◆ **Task to carry out**
Use the article on "questo" and "quello" to answer these short questions.
(a) On what date was the article updated?
(b) What was Octavius posing for when the UFO flew through the sky?
(c) Which two Italian words does the article give for 5 ducks that are next to you?

◆ **Page text**

Updated: Mar 21, 2021
There are many things in the cosmo, even though we don't always know how to call them. To avoid confusion, and manage to survive in an ever-expanding universe, there are some tricks that we should all know. One of them is definitely to learn how to use correctly 'questo' & 'quello'.
The best way to start this article is with a story that began a couple of thousand years ago. The protagonist of this story is called Octavius, AKA Augustus, a young guy from Rome, who happened to be the first Roman Emperor.
One day he was posing for a statue when a UFO suddenly flew through the sky. You know, at that time they didn't know much about area 51 and similar, but he pointed that thing out and asked to his collaborators what it was. To commemorate that moment the statue was completed (as in the picture on the side) with an inscription that today might be translated as : 'Cos'è quello?'
While this story might be not totally historically accurate, or accurate at all, we often need to point out something that we don't know how to call, that maybe we don't want to name, or something that we already mentioned, but what word to choose? In Italian, the use of demonstrative adjectives ('aggettivi dimostrativi' [Ita]), helps who's listening, and the speakers, to define the location of a noun in space and time. Even though this talking about space and time seems to get closer to physics rather than languages we can gradually get closer to that.
To start, with 'aggettivi dimostrativi' are intended : Questo - Questa (singular) Questi - Queste (plural)
Quel / Quello - Quella (singular) Quegli / Quelli/quei - Quelle (plural)
A near place in the space-time
When the object of the discussion is closer to the person who is speaking, the choice would be 'Quest-', just as in English it would be with 'this'. In Italian, the difference regards the gender of the noun: if you have to refer to 'una penna' (a pen [eng] ) that you are holding with your right hand you would use 'questa' (fem., sing.), while if you are talking about the smartphone you are holding with the other hand you would use 'questo' (masc., sing.).
Now, imagine you have eight lovely puppies in your arms!
You would look at them and say 'questi cuccioli' (masc.,pl.) , and if you have 5 ducks next to you, you would say 'queste papere' (fem., pl.).
For what concerns the idea of time, the Italian language works at the same way, if you are talking about a moment that is near to you (and that can vary from a day to years) the choice would always be 'quest-'. - It's the 1st of January, and with a really bad hangover you are discussing with your friends your 'buoni propositi' ( 'new year's resolutions' ) for the new year. How would you refer to the year you are living / going to live? I would definitely go for 'quest'anno' [questo] (masc., sing.), and at the same time if I'm talking about the last few years of my life, I would use 'questi ultimi anni' (masc., pl.).

◆ **Data shown**
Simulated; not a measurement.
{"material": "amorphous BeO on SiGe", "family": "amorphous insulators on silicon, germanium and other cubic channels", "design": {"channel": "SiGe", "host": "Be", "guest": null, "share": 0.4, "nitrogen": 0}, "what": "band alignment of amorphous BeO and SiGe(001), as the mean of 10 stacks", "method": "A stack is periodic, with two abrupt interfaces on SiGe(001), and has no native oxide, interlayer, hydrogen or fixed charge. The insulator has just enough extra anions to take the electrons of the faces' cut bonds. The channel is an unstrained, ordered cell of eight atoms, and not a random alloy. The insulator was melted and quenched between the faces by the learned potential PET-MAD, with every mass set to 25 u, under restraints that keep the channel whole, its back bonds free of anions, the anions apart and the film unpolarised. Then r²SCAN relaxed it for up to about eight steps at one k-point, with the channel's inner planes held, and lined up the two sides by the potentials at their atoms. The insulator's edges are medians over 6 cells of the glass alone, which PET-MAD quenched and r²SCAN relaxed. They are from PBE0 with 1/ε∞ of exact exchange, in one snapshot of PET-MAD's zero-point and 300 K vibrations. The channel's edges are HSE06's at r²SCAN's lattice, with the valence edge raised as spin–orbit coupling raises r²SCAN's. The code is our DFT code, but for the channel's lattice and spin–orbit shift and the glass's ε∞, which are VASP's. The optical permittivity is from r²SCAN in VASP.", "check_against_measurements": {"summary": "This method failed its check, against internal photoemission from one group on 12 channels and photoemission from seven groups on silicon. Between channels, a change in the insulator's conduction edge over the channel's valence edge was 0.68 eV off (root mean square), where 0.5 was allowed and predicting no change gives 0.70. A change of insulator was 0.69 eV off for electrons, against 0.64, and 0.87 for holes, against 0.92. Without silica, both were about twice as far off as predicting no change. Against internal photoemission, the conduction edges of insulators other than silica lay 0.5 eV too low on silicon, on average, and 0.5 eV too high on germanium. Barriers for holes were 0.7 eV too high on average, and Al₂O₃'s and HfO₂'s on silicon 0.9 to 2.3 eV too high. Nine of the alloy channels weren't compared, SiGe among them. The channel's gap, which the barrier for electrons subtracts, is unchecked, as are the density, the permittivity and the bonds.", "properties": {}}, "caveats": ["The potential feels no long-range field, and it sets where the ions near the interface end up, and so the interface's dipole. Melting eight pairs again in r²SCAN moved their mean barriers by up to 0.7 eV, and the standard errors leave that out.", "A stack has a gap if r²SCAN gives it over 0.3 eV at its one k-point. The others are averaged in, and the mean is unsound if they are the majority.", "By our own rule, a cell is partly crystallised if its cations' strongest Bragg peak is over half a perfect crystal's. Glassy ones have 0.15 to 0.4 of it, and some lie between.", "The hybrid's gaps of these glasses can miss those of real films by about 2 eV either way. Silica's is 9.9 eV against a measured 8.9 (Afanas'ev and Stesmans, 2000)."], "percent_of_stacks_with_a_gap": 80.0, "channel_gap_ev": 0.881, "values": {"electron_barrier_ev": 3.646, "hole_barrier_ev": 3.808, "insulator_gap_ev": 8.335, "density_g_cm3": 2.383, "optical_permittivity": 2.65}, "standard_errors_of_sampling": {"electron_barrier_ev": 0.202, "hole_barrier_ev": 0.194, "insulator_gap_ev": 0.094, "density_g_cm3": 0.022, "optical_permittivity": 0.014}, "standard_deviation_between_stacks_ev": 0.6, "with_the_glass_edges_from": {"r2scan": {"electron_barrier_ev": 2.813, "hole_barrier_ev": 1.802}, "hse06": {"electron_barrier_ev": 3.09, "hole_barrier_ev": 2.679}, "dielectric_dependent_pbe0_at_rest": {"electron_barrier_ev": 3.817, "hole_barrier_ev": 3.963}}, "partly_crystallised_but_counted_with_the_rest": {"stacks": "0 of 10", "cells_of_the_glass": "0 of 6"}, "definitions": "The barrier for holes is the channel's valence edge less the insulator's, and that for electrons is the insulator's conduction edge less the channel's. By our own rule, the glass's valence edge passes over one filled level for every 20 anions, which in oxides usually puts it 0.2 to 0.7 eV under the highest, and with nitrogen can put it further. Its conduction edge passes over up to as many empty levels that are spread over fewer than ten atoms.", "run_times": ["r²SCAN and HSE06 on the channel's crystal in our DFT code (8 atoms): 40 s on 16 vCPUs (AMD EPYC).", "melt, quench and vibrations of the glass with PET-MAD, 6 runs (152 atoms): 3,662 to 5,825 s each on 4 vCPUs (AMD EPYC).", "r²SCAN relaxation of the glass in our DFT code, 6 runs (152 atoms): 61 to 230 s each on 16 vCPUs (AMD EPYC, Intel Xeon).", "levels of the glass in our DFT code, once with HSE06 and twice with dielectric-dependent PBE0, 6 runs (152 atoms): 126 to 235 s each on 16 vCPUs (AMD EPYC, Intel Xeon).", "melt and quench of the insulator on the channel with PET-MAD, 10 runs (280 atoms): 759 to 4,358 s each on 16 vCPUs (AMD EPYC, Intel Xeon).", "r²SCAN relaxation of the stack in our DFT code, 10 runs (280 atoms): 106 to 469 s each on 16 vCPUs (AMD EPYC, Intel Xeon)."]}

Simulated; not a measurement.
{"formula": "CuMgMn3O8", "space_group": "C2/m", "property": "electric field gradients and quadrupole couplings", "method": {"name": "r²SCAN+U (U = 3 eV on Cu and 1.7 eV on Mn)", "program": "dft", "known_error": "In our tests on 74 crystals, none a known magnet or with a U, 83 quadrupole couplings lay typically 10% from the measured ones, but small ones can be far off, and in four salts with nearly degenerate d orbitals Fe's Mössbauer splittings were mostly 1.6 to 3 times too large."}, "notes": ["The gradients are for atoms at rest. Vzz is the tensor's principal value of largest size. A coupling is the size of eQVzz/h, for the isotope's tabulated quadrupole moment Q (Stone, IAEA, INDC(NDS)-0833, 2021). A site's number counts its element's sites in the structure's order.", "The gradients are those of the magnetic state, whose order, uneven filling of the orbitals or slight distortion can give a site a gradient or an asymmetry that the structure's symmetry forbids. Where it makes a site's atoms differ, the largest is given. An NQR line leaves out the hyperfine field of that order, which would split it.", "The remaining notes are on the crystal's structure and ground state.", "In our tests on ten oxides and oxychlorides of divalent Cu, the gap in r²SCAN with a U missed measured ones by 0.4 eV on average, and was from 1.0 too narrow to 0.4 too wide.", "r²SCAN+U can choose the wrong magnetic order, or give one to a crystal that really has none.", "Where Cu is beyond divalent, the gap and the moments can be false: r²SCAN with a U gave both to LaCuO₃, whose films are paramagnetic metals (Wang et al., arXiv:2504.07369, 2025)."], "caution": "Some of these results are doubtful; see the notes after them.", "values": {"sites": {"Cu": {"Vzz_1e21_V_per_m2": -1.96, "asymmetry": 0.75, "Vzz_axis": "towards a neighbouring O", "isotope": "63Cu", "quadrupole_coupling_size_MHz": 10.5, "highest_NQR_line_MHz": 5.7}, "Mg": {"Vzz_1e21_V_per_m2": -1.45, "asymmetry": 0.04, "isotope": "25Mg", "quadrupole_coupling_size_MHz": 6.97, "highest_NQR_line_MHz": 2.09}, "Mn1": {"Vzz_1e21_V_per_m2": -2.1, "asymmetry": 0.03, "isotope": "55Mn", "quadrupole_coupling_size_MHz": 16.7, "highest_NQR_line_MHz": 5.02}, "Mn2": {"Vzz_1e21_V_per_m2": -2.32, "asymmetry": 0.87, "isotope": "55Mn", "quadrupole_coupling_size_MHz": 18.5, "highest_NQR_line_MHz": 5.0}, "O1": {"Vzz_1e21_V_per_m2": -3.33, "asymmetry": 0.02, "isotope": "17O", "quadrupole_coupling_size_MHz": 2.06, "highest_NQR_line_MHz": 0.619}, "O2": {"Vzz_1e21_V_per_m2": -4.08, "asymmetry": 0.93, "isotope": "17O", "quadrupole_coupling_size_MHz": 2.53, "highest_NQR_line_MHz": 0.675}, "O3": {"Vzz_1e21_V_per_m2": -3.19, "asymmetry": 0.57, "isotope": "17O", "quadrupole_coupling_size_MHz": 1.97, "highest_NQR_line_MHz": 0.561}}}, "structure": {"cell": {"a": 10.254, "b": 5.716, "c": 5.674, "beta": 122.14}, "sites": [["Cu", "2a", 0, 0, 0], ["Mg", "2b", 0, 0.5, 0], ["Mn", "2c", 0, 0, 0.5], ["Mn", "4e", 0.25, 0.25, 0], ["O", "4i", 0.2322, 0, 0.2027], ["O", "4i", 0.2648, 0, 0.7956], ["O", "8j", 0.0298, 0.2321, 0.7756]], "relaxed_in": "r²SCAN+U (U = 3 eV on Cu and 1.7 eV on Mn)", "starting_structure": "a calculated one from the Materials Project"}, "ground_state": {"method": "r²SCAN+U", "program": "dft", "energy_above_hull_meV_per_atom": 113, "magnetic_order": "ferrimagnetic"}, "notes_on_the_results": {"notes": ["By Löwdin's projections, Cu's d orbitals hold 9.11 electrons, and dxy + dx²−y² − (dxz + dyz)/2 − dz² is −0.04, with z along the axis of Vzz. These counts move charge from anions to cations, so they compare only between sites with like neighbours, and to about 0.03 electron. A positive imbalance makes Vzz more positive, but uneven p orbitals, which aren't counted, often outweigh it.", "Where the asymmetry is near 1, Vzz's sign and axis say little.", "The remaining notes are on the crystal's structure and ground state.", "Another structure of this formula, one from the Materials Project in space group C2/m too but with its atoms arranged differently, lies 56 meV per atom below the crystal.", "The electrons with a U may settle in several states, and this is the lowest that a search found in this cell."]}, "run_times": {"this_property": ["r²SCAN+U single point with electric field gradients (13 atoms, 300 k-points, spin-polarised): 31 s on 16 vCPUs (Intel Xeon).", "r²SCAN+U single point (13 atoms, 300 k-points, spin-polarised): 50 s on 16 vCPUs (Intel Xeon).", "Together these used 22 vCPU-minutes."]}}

◆ **Final answer**
(a) Mar 21, 2021
(b) A statue
(c) "queste papere"